(Study text begins)

Appealing once again to the international popularity of the Mardi Gras celebrations, The Wild Magnolias released All On a Mardi Gras Day. The song opens with Indian rhythms and a call-back of “all on a Mardi Gras Day” in response to largely unintelligible lyrics from which things like “second line” and “the Wild Magnolias” can be discerned, if you care to listen. The Indian tradition transcends the need for specific meanings, and pure musical expressions like “ho-na-nae” or “joc-a-mo-fee-nah-nae” say about as much about the tradition as needs to be said.

The Meters – Cissy Strut

Art Neville formed The Meters in the mid-1960s after spending some years as a soloist. Unlike many of his contemporary New Orleans-based musicians his band eschewed the traditional brass and woodwind instruments for the more modern sounds that could be produced by a combination of keyboard, electric- and bass-guitar and a full drumkit. An even bigger leap from the sounds of the city was the fact that they recorded music that wasn’t explicitly based in any of the city’s traditions. Nonetheless they were quintessentially New Orleans, and acted as Allen Toussaint’s house-band for a stint in the mid-’60s.

They released Cissy Strut in 1969, two years before funk music reached its popular peak with Isaac Hayes’ Theme from Shaft, but it contained many of the musical textures that suddenly became popular upon that track’s release. Cissy Strut is an instrumental piece but again it doesn’t pull any large solos or thematic breaks like the instrumental music of The Red Hot Peppers or The Hot Seven. It has more in common with Ray Charles’ recording of One Mint Julep than anything from its own city, which shows that New Orleans music was starting to open up to the influence of the world outside around this time.

(Study text ends)

* Task A: Does each statement agree with the text on New Orleans music? Answer yes or no and quote the deciding words: (i) Art Neville was a soloist before he formed The Meters; (ii) Cissy Strut came out after funk reached its popular peak; (iii) All On a Mardi Gras Day begins with Indian rhythms.
* Task B: List every song or track title that appears in the text on New Orleans music.
* Task C: According to the text on New Orleans music, for whom did The Meters serve as a house band in the mid-1960s?

(Material provided begins)

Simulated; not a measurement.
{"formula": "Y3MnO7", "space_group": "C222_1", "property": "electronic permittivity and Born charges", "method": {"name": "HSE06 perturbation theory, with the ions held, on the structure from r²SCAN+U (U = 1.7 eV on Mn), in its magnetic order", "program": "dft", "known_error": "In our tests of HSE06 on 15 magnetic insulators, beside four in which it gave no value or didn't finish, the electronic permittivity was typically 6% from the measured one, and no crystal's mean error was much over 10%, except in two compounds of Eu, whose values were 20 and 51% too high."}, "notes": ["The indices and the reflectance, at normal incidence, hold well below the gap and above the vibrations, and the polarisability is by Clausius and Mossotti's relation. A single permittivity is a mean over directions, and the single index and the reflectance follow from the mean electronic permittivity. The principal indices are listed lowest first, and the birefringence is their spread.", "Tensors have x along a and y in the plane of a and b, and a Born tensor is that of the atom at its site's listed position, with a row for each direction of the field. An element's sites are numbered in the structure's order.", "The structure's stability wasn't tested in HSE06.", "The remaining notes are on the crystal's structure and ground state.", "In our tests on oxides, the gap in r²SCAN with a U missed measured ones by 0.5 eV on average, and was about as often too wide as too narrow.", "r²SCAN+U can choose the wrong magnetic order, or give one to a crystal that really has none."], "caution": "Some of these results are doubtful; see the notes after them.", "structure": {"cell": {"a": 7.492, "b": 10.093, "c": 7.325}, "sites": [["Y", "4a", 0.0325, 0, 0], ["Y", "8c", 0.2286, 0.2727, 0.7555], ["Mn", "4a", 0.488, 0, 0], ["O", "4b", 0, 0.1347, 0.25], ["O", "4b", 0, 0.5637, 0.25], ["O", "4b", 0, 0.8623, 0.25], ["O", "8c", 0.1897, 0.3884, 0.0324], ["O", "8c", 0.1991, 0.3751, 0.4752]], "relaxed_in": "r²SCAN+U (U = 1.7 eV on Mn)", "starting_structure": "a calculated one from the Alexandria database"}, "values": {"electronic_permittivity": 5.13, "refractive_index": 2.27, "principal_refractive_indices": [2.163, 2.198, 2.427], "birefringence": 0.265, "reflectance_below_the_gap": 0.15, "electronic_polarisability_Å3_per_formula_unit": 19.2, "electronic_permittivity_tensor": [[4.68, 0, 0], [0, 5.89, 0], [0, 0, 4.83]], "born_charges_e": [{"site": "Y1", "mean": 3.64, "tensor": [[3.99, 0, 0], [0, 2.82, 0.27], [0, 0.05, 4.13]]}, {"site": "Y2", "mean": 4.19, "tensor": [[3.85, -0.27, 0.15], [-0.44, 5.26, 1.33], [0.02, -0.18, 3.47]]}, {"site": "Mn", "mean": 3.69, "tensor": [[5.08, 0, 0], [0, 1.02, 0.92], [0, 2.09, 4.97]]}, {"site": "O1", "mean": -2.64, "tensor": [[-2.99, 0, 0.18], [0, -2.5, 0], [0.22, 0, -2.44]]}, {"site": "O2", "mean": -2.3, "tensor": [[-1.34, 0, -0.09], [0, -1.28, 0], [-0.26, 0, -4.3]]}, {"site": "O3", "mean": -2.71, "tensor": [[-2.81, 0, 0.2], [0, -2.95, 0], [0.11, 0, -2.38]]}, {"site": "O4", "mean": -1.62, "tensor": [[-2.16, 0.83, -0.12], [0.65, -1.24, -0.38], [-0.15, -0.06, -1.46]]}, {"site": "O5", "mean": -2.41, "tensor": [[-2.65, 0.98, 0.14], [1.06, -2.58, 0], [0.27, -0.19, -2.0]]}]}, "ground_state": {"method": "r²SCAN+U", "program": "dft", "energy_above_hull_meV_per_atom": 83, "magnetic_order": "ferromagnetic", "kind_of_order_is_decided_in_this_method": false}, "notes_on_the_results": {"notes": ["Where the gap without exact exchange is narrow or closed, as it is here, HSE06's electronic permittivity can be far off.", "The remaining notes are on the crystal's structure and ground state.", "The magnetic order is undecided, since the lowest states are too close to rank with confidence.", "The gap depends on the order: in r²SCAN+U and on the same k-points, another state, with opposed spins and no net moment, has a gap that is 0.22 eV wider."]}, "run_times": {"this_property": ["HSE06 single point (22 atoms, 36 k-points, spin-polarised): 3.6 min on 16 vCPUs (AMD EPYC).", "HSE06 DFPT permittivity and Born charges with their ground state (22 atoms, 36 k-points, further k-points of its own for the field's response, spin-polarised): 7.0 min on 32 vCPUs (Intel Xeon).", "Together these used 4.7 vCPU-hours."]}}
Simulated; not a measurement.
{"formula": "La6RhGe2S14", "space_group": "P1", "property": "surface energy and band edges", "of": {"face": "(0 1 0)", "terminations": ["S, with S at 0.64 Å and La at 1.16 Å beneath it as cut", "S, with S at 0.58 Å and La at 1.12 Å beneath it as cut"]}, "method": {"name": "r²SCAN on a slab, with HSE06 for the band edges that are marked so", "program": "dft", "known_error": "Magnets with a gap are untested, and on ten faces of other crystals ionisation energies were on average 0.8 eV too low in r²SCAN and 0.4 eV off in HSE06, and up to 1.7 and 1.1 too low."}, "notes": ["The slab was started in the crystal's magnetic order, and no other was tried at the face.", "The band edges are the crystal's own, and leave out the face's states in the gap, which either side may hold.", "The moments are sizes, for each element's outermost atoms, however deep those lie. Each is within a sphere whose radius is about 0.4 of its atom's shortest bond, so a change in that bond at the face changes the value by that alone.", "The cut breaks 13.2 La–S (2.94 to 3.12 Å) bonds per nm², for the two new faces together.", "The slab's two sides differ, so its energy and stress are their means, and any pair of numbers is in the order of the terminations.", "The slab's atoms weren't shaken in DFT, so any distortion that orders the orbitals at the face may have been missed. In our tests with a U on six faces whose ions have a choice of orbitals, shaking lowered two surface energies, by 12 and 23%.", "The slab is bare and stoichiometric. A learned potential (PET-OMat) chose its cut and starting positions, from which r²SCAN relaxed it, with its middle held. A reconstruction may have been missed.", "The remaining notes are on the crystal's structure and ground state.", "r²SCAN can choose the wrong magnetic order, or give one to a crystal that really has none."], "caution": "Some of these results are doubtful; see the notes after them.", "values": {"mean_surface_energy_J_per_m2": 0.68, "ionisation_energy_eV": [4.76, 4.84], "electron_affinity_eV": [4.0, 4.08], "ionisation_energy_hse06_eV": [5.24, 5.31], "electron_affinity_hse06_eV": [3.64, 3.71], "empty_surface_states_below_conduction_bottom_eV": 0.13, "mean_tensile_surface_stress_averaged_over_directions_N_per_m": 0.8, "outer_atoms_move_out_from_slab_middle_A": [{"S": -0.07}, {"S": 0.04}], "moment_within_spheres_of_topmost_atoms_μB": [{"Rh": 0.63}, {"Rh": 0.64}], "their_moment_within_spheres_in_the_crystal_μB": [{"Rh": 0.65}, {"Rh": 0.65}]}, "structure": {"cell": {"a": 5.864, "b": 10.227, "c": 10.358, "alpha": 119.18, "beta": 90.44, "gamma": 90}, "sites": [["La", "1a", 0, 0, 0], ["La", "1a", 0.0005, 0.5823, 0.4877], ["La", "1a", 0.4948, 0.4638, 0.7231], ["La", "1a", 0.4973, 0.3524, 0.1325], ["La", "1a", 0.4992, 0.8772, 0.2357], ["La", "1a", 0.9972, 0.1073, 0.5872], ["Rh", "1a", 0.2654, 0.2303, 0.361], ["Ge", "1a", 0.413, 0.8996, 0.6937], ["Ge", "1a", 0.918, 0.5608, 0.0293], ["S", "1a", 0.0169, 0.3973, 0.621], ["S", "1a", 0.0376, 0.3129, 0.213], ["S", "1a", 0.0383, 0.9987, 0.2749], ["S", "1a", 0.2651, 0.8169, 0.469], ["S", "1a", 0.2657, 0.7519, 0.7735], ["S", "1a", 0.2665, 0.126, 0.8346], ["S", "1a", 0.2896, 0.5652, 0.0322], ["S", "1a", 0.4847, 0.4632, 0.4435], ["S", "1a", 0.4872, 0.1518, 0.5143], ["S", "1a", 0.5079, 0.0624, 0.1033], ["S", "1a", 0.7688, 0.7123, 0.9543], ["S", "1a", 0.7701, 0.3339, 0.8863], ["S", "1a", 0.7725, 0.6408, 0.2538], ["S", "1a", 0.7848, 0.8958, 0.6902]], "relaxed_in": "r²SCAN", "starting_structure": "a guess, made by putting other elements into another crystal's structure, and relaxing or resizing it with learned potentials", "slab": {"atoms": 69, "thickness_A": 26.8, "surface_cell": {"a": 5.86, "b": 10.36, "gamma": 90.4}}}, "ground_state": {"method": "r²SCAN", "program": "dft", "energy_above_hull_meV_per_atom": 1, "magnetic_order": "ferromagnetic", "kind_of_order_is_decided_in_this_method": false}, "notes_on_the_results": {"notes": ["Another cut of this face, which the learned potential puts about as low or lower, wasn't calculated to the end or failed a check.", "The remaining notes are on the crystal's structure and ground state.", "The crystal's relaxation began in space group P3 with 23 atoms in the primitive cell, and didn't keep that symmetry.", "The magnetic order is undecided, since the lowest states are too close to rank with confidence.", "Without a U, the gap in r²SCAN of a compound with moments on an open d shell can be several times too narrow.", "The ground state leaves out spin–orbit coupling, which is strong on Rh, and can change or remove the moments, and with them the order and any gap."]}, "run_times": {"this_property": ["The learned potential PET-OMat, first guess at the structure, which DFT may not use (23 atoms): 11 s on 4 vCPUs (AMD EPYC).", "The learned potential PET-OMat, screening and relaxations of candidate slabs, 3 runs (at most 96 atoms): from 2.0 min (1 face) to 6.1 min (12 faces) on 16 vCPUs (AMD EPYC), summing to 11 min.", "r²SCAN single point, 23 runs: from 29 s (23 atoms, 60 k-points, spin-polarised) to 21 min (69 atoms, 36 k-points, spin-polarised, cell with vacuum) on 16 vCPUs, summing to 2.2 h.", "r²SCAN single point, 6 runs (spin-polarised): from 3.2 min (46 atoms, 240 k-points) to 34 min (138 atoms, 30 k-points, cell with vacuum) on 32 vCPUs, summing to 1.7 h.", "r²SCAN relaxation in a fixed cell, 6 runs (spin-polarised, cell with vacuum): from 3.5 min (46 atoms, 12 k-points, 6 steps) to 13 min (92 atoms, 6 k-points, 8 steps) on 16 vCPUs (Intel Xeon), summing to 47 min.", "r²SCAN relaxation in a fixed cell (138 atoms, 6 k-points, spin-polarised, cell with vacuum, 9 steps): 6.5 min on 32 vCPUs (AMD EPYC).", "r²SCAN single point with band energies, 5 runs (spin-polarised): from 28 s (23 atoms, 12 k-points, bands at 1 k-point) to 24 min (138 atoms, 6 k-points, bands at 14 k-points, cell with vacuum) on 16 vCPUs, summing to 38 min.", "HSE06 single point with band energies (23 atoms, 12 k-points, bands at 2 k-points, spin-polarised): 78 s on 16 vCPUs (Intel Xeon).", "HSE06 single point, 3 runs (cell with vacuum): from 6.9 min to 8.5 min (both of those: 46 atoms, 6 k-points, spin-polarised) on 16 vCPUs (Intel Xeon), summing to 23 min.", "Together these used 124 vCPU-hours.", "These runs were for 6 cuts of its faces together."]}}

(Material provided ends)

* Your response A:
(i) Yes: "after spending some years as a soloist".
(ii) No: "two years before funk music reached its popular peak".
(iii) Yes: "The song opens with Indian rhythms".

* Your response B: All On a Mardi Gras Day, Cissy Strut, Theme from Shaft, One Mint Julep

* Your response C: Allen Toussaint.